Unify backward reaction models from `search` and `reaction_prediction`

AustinT commented 7 months ago

Following discussion from #58, this PR unifies the base reaction model class from search and reaction_prediction, finally allowing all code to use a single reaction model base class in all places.

The new class lives in syntheseus/interface/models.py and is mainly an extended version of the earlier ReactionModel class to include:

caching (disabled by default)
de-duplication of reactions (enabled by default)
call signature where num_results is optional and defaults to 100
tracking number of calls
a reset function to clear the cache / call count

The following modifications were made to use the new class:

All pointers in the search code to search.reaction_models.BackwardReactionModel were redirected to interface.models.BackwardReactionModel
Tests of caching / de-duplication which previously lived under tests/search/* were moved to tests/interface/test_models.py
All models in reaction_prediction were modified to override _get_reactions instead of __call__ (otherwise it would avoid interacting with the cache)
Deleted the syntheseus wrapper class (no longer necessary). Search CLI now just directly uses the single-step model created from config.
Added a warning to search algorithms if reaction model caching is switched off. Also ensured caching is turned on for all models used during the tests in tests/search/*

After this, search/reaction_models still contained code for toy reaction models. I thought this was a bit out of place so I moved it to reaction_prediction/inference/toy_models.py and included the word "toy" in the class names to emphasize that these are toy models. I also moved the tests. This allowed search/reaction_prediction to be deleted entirely.

AustinT commented 6 months ago

Looks good so far, but we also need to adapt the "Quick Start" tutorial

My understanding was that if we change the docs it will be updated immediately. Therefore I thought it would make the most sense to update the tutorials when the new release (0.4.0) is ready. This could happen in a separate PR once this PR is merged and the issue with single-step eval is fixed. Does that sound like a good plan @kmaziarz ?

kmaziarz commented 6 months ago

My understanding was that if we change the docs it will be updated immediately. Therefore I thought it would make the most sense to update the tutorials when the new release (0.4.0) is ready.

Hmm, yeah, if one follows the tutorial using 0.3.0 (instead of installing from source) then we shouldn't change it before we release the new version... I guess we needed versioned docs after all 😄

AustinT commented 6 months ago

My understanding was that if we change the docs it will be updated immediately. Therefore I thought it would make the most sense to update the tutorials when the new release (0.4.0) is ready.

= Exercise brief =
Answer these questions from the pull request thread.
1. In which file does the new base reaction model class live?
2. What is the default value of num_results in the new call signature?
3. Which release did the author propose waiting for before updating the tutorials?

= The data =
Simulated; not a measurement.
{"material": "Fm-3m BaSe(100) on P-3m1 CaZn₂P₂(0001)", "family": "junctions of semiconductors and insulators", "design": {"substrate": "CaZn2P2", "film": "BaSe", "fit": 1}, "method": "One abrupt interface between two stoichiometric slabs in vacuum, at 0 K, with the film strained to the substrate. Indices are on the axes of each space group's standard setting. Each crystal was relaxed beforehand in r²SCAN+rVV10 in VASP. The learned potential PET-MAD ranked its faces and endings, and with D3 chose the arrangement, and but for magnetic metals and some other magnets set the film's thinning and inner displacements and each slab's far face, which DFT holds as they are. r²SCAN+rVV10 in our DFT code (PAW, 480 eV, dipole correction) relaxed up to 6 Å on each side of the interface, and the same atoms of each slab alone, for up to three pairs of endings. The values are those of the pair with the highest work of separation less the cost of its two cuts, which is the potential's less what the bare slabs gain in DFT. Band edges are those of the unstrained bulk crystals in HSE06, plus any spin–orbit shift from r²SCAN in VASP, lined up by the atoms' potentials in each slab's middle, and followed to the interface along any field there.", "check_against_measurements": {"summary": "The valence offsets were compared with published measurements on 103 pairs, whatever face was measured, and the conduction offsets on 40, many of them derived from measured gaps. They were 0.91 and 0.93 eV off (root mean square). Half of the valence offsets were within 0.38 eV, but 19 missed by over 1 eV, and the worst by 3.9 eV. Sorted afterwards, those with a face that is said to be made neutral by a partly filled plane, or with a warning of a field, did no better than predicting no change, and those with a gap of over 6 eV were about 1.2 eV off. The work and the dipole are unchecked. About a fifth of the library was added after this comparison: most of its magnets, ordered alloys and semimetals, every crystal of over 24 atoms, and those with Pr, Nd or a noble gas.", "properties": {"valence offset": {"bar": "missed, with a mean error in a change of 0.92 eV, against a bar of 0.35 and 1.76 for predicting no change", "least_change_taken_as_resolved": "0.95 eV"}, "conduction offset": {"bar": "missed, with a mean error in a change of 0.70 eV, against a bar of 0.35 and 1.42 for predicting no change", "least_change_taken_as_resolved": "0.95 eV"}}}, "known_limit": "Our DFT code often warns that a k-mesh, which is shifted off Γ, lacks the crystal's symmetry. For 107 bulk crystals with that warning, the HSE06 gaps were within 0.1 eV of VASP's. Its effect on the slabs is untested.", "warnings": ["Nothing tests how far the two crystals would react in time, or whether this interface could be grown. Other faces, endings or oxygen contents can give very different values."], "substrate": {"formula": "CaZn2P2", "space_group": "P-3m1", "lattice_lengths_A": [4.004, 4.004, 6.79], "face": "(0001)", "cells_in_the_ending": 1, "outer_planes_before_relaxing": "Zn, P at 0.7 Å, Ca at 2.5 Å", "on_the_relaxed_bare_face": "each element's outermost atom lies at a depth of 0.0 Å for Zn, 0.4 Å for P and 2.3 Å for Ca", "hse06_gap_eV": 1.5, "r2scan_rvv10_gap_without_spin_orbit_coupling_eV": 1.08, "spin_orbit_coupling_included": true, "bare_ionisation_energy_eV": 4.83, "bare_electron_affinity_eV": 3.33}, "film": {"formula": "BaSe", "space_group": "Fm-3m", "lattice_lengths_A": [6.609, 6.609, 6.609], "face": "(100)", "cells_in_the_ending": 1, "outer_planes_before_relaxing": "BaSe, BaSe at 3.3 Å", "on_the_relaxed_bare_face": "each element's outermost atom lies at a depth of 0.0 Å for Se and 0.0 Å for Ba", "note": "The lattice lengths are the unstrained crystal's, and the bare levels the strained film's.", "hse06_gap_eV": 2.67, "r2scan_rvv10_gap_without_spin_orbit_coupling_eV": 2.31, "spin_orbit_coupling_included": true, "bare_ionisation_energy_eV": 4.89, "bare_electron_affinity_eV": 2.22}, "fit": "3 cells of BaSe(100) on 5 of CaZn₂P₂(0001), with [001] along [1-100], in 69.4 Å² and 136 atoms; the film is strained by +4.9% and +1.0% in the plane and −0.8% along its normal", "values": {"valence_offset_eV": -1.44, "conduction_offset_eV": -0.26, "work_of_separation_J_per_m2": 0.67, "shortest_distance_across_A": 2.53, "interface_dipole_eV": -1.37, "alignment": "staggered (type II), with the lower conduction edge in BaSe and the higher valence edge in CaZn₂P₂"}, "standard_errors": {}, "definitions": {"valence_offset_eV": "The film's valence edge less the substrate's.", "conduction_offset_eV": "The film's conduction edge less the substrate's.", "work_of_separation_J_per_m2": "The energy to part the interface into two relaxed slabs, with the film still strained.", "shortest_distance_across_A": "The shortest distance between an atom of the substrate and one of the film.", "interface_dipole_eV": "How far joining raises the film's levels against the substrate's, from where a common vacuum level puts them."}, "search": ["the learned potential PET-MAD, with D3's dispersion, relaxed 32 placings, and has a work of separation of 0.77 J/m² for this one", "CaZn₂P₂ ends, before relaxing and in one cell of its face, in Zn, P at 0.7 Å, Ca at 2.5 Å", "BaSe ends, before relaxing and in one cell of its face, in BaSe, BaSe at 3.3 Å"], "other_endings": [], "bonding": "shortest distance across 2.53 Å (Se–Zn, the film's atom first); contacts within 1.17 times their covalent radii and 0.7 Å of both atoms' shortest: Se–Zn 4.3 per nm² at 2.53–2.69 Å, Ba–Zn 2.9 per nm² at 3.22 Å, Ba–P 4.3 per nm² at 3.36–3.61 Å", "structure": {"cell_A": [[0.0, 6.935, 0.0], [-10.009, -3.467, 0.0], [0.0, 0.0, 57.6]], "symbols": "Zn P Ca P Zn Zn P Ca P Zn Zn P Ca P Zn Zn P Ca P Zn Zn P Ca P Zn Zn P Ca P Zn Zn P Ca P Zn Zn P Ca P Zn Zn P Ca P Zn Zn P Ca P Zn Zn P Ca P Zn Zn P Ca P Zn Zn P Ca P Zn Zn P Ca P Zn Zn P Ca P Zn Zn P Ca P Zn Zn P Ca P Zn Zn P Ca P Zn Zn P Ca P Zn Zn P Ca P Zn Ba Se Ba Se Ba Se Ba Se Ba Se Ba Se Ba Se Ba Se Ba Se Ba Se Ba Se Ba Se Ba Se Ba Se Ba Se Ba Se Ba Se Ba Se", "substrate_atoms": 100, "positions_from_the_learned_potential_A": [[-6.01, 1.16, 6.8], [-8.01, 2.31, 7.16], [-8.01, -0.0, 9.07], [-6.01, 1.16, 10.84], [-8.01, 2.31, 11.54], [-6.01, 1.16, 13.35], [-8.01, 2.31, 14.05], [-8.01, -0.0, 15.84], [-6.01, 1.16, 17.62], [-8.01, 2.31, 18.33], [-6.01, 1.16, 20.14], [-8.01, 2.31, 20.84], [-8.01, -0.0, 22.63], [-6.01, 1.16, 24.41], [-8.01, 2.31, 25.12], [-6.01, 1.16, 26.93], [-8.02, 2.32, 27.62], [-8.08, -0.04, 29.31], [-6.02, 1.1, 31.11], [-7.98, 2.27, 31.3], [-2.0, 1.16, 6.8], [-4.01, 2.31, 7.16], [-4.0, -0.0, 9.07], [-2.0, 1.16, 10.84], [-4.0, 2.31, 11.54], [-2.0, 1.16, 13.35], [-4.0, 2.31, 14.05], [-4.0, -0.0, 15.84], [-2.0, 1.16, 17.62], [-4.0, 2.31, 18.33], [-2.0, 1.16, 20.14], [-4.0, 2.31, 20.84], [-4.0, -0.0, 22.63], [-2.0, 1.16, 24.41], [-4.0, 2.31, 25.12], [-2.0, 1.16, 26.93], [-3.98, 2.31, 27.62], [-3.9, 0.05, 29.45], [-2.0, 1.3, 31.47], [-4.22, 2.37, 32.0], [-4.01, 4.62, 6.8], [-6.01, -1.16, 7.16], [-6.01, 3.47, 9.07], [-4.0, 4.62, 10.84], [-6.01, -1.16, 11.54], [-4.0, 4.62, 13.35], [-6.01, -1.16, 14.05], [-6.01, 3.47, 15.84], [-4.0, 4.62, 17.62], [-6.01, -1.16, 18.33], [-4.0, 4.62, 20.14], [-6.01, -1.16, 20.84], [-6.01, 3.47, 22.63], [-4.0, 4.62, 24.41], [-6.01, -1.16, 25.12], [-4.0, 4.62, 26.93], [-5.99, -1.15, 27.62], [-5.94, 3.43, 29.3], [-4.0, 4.67, 31.32], [-6.04, -1.2, 31.29], [-8.01, -2.31, 6.8], [-0.0, 2.31, 7.16], [-0.0, -0.0, 9.07], [-8.01, -2.31, 10.84], [0.0, 2.31, 11.54], [-8.01, -2.31, 13.35], [0.0, 2.31, 14.05], [0.0, 0.0, 15.84], [-8.01, -2.31, 17.62], [0.0, 2.31, 18.33], [-8.01, -2.31, 20.14], [0.0, 2.31, 20.84], [0.0, 0.0, 22.63], [-8.01, -2.31, 24.41], [0.0, 2.31, 25.12], [-8.01, -2.31, 26.93], [-0.03, 2.31, 27.62], [-0.1, 0.05, 29.46], [-7.99, -2.37, 31.12], [-9.8, -1.1, 32.01], [-0.0, 4.62, 6.8], [-2.0, 5.78, 7.16], [-2.0, 3.47, 9.07], [-0.0, 4.62, 10.84], [-2.0, 5.78, 11.54], [0.0, 4.62, 13.35], [-2.0, 5.78, 14.05], [-2.0, 3.47, 15.84], [0.0, 4.62, 17.62], [-2.0, 5.78, 18.33], [0.0, 4.62, 20.14], [-2.0, 5.78, 20.84], [-2.0, 3.47, 22.63], [0.0, 4.62, 24.41], [-2.0, 5.78, 25.12], [0.0, 4.62, 26.93], [-2.0, 5.77, 27.64], [-2.0, 3.5, 29.54], [-0.01, 4.67, 31.33], [-2.01, 5.91, 32.09], [-8.69, -0.96, 50.77], [-8.7, 2.51, 50.8], [-8.69, 2.51, 47.58], [-8.7, -0.96, 47.57], [-8.7, -0.96, 44.28], [-8.7, 2.51, 44.28], [-8.7, 2.51, 41.01], [-8.7, -0.96, 41.01], [-8.7, -0.96, 37.72], [-8.69, 2.51, 37.68], [-8.75, 2.54, 34.42], [-8.81, -0.97, 34.47], [-5.36, 2.51, 50.77], [-5.36, -0.96, 50.8], [-5.36, -0.95, 47.58], [-5.36, 2.51, 47.57], [-5.36, 2.51, 44.28], [-5.36, -0.96, 44.28], [-5.36, -0.96, 41.01], [-5.36, 2.51, 41.01], [-5.35, 2.51, 37.72], [-5.37, -0.96, 37.68], [-5.3, -0.94, 34.42], [-5.24, 2.5, 34.47], [-2.02, 5.98, 50.77], [-2.02, 2.51, 50.8], [-2.02, 2.51, 47.58], [-2.02, 5.98, 47.57], [-2.02, 5.98, 44.28], [-2.02, 2.51, 44.28], [-2.02, 2.51, 41.01], [-2.02, 5.98, 41.01], [-2.02, 5.98, 37.78], [-2.02, 2.51, 37.78], [-2.02, 2.57, 34.57], [-2.02, 5.95, 34.62]], "relaxed_positions_A": [[-6.01, 1.16, 6.8], [-8.01, 2.31, 7.16], [-8.01, -0.0, 9.07], [-6.01, 1.16, 10.84], [-8.01, 2.31, 11.54], [-6.01, 1.16, 13.35], [-8.01, 2.31, 14.05], [-8.01, 0.0, 15.84], [-6.01, 1.16, 17.62], [-8.01, 2.31, 18.33], [-6.01, 1.16, 20.14], [-8.01, 2.31, 20.84], [-8.01, 0.0, 22.63], [-6.01, 1.16, 24.41], [-8.01, 2.31, 25.12], [-6.01, 1.16, 26.93], [-8.02, 2.32, 27.63], [-8.08, -0.04, 29.31], [-6.02, 1.09, 31.13], [-7.98, 2.26, 31.3], [-2.0, 1.16, 6.8], [-4.01, 2.31, 7.16], [-4.0, -0.0, 9.07], [-2.0, 1.16, 10.84], [-4.0, 2.31, 11.54], [-2.0, 1.16, 13.35], [-4.0, 2.31, 14.05], [-4.0, 0.0, 15.84], [-2.0, 1.16, 17.62], [-4.0, 2.31, 18.33], [-2.0, 1.16, 20.14], [-4.0, 2.31, 20.84], [-4.0, 0.0, 22.63], [-2.0, 1.16, 24.41], [-4.0, 2.31, 25.12], [-2.0, 1.16, 26.93], [-3.98, 2.31, 27.62], [-3.9, 0.05, 29.45], [-2.01, 1.3, 31.48], [-4.22, 2.37, 32.01], [-4.01, 4.62, 6.8], [-6.01, -1.16, 7.16], [-6.01, 3.47, 9.07], [-4.0, 4.62, 10.84], [-6.01, -1.16, 11.54], [-4.0, 4.62, 13.35], [-6.01, -1.16, 14.05], [-6.01, 3.47, 15.84], [-4.0, 4.62, 17.62], [-6.01, -1.16, 18.33], [-4.0, 4.62, 20.14], [-6.01, -1.16, 20.84], [-6.01, 3.47, 22.63], [-4.0, 4.62, 24.41], [-6.01, -1.16, 25.12], [-4.0, 4.62, 26.93], [-5.99, -1.15, 27.63], [-5.94, 3.43, 29.31], [-3.99, 4.67, 31.33], [-6.04, -1.2, 31.3], [-8.01, -2.31, 6.8], [-0.0, 2.31, 7.16], [-0.0, -0.0, 9.07], [-8.01, -2.31, 10.84], [0.0, 2.31, 11.54], [-8.01, -2.31, 13.35], [0.0, 2.31, 14.05], [0.0, 0.0, 15.84], [-8.01, -2.31, 17.62], [0.0, 2.31, 18.33], [-8.01, -2.31, 20.14], [0.0, 2.31, 20.84], [0.0, 0.0, 22.63], [-8.01, -2.31, 24.41], [0.0, 2.31, 25.12], [-8.01, -2.31, 26.93], [-0.03, 2.31, 27.62], [-0.1, 0.05, 29.46], [-7.99, -2.37, 31.14], [-9.8, -1.1, 32.02], [-0.0, 4.62, 6.8], [-2.0, 5.78, 7.16], [-2.0, 3.47, 9.07], [-0.0, 4.62, 10.84], [-2.0, 5.78, 11.54], [0.0, 4.62, 13.35], [-2.0, 5.78, 14.05], [-2.0, 3.47, 15.84], [0.0, 4.62, 17.62], [-2.0, 5.78, 18.33], [0.0, 4.62, 20.14], [-2.0, 5.78, 20.84], [-2.0, 3.47, 22.63], [0.0, 4.62, 24.41], [-2.0, 5.78, 25.12], [0.0, 4.62, 26.93], [-2.0, 5.77, 27.64], [-2.0, 3.5, 29.53], [-0.02, 4.67, 31.33], [-2.01, 5.91, 32.11], [-8.69, -0.96, 50.8], [-8.69, 2.51, 50.82], [-8.69, 2.52, 47.61], [-8.69, -0.96, 47.6], [-8.69, -0.96, 44.31], [-8.69, 2.51, 44.31], [-8.69, 2.51, 41.03], [-8.69, -0.96, 41.03], [-8.69, -0.95, 37.74], [-8.68, 2.51, 37.71], [-8.74, 2.55, 34.42], [-8.8, -0.95, 34.5], [-5.35, 2.51, 50.8], [-5.35, -0.96, 50.82], [-5.35, -0.95, 47.61], [-5.35, 2.51, 47.6], [-5.36, 2.51, 44.31], [-5.36, -0.96, 44.31], [-5.36, -0.96, 41.03], [-5.36, 2.51, 41.03], [-5.35, 2.51, 37.74], [-5.36, -0.96, 37.71], [-5.3, -0.92, 34.42], [-5.23, 2.51, 34.5], [-2.02, 5.98, 50.8], [-2.02, 2.51, 50.82], [-2.02, 2.52, 47.61], [-2.02, 5.98, 47.6], [-2.02, 5.98, 44.31], [-2.02, 2.51, 44.31], [-2.02, 2.51, 41.03], [-2.02, 5.98, 41.03], [-2.02, 5.99, 37.8], [-2.02, 2.5, 37.81], [-2.01, 2.59, 34.58], [-2.02, 5.96, 34.64]], "largest_force_eV_per_A": 0.03}, "run_times": ["structure search with the learned potential PET-MAD and D3 (136 atoms): 122 s on 16 vCPUs (AMD EPYC).", "r²SCAN+rVV10 potentials and edges of a bulk crystal in our DFT code, 2 runs (2 to 5 atoms): 6 to 7 s each on 16 vCPUs (AMD EPYC, Intel Xeon).", "HSE06 band edges of a bulk crystal in our DFT code, 2 runs (2 to 5 atoms): 6 to 8 s each on 16 vCPUs (AMD EPYC).", "r²SCAN+rVV10 relaxation of a slab in our DFT code, 3 runs (36 to 136 atoms): 46 to 301 s each on 16 vCPUs (AMD EPYC).", "r²SCAN+rVV10 single point of a slab in our DFT code, 3 runs (36 to 136 atoms): 69 to 154 s each on 16 vCPUs (AMD EPYC, Intel Xeon)."]}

= Task output =
1. syntheseus/interface/models.py
2. 100
3. 0.4.0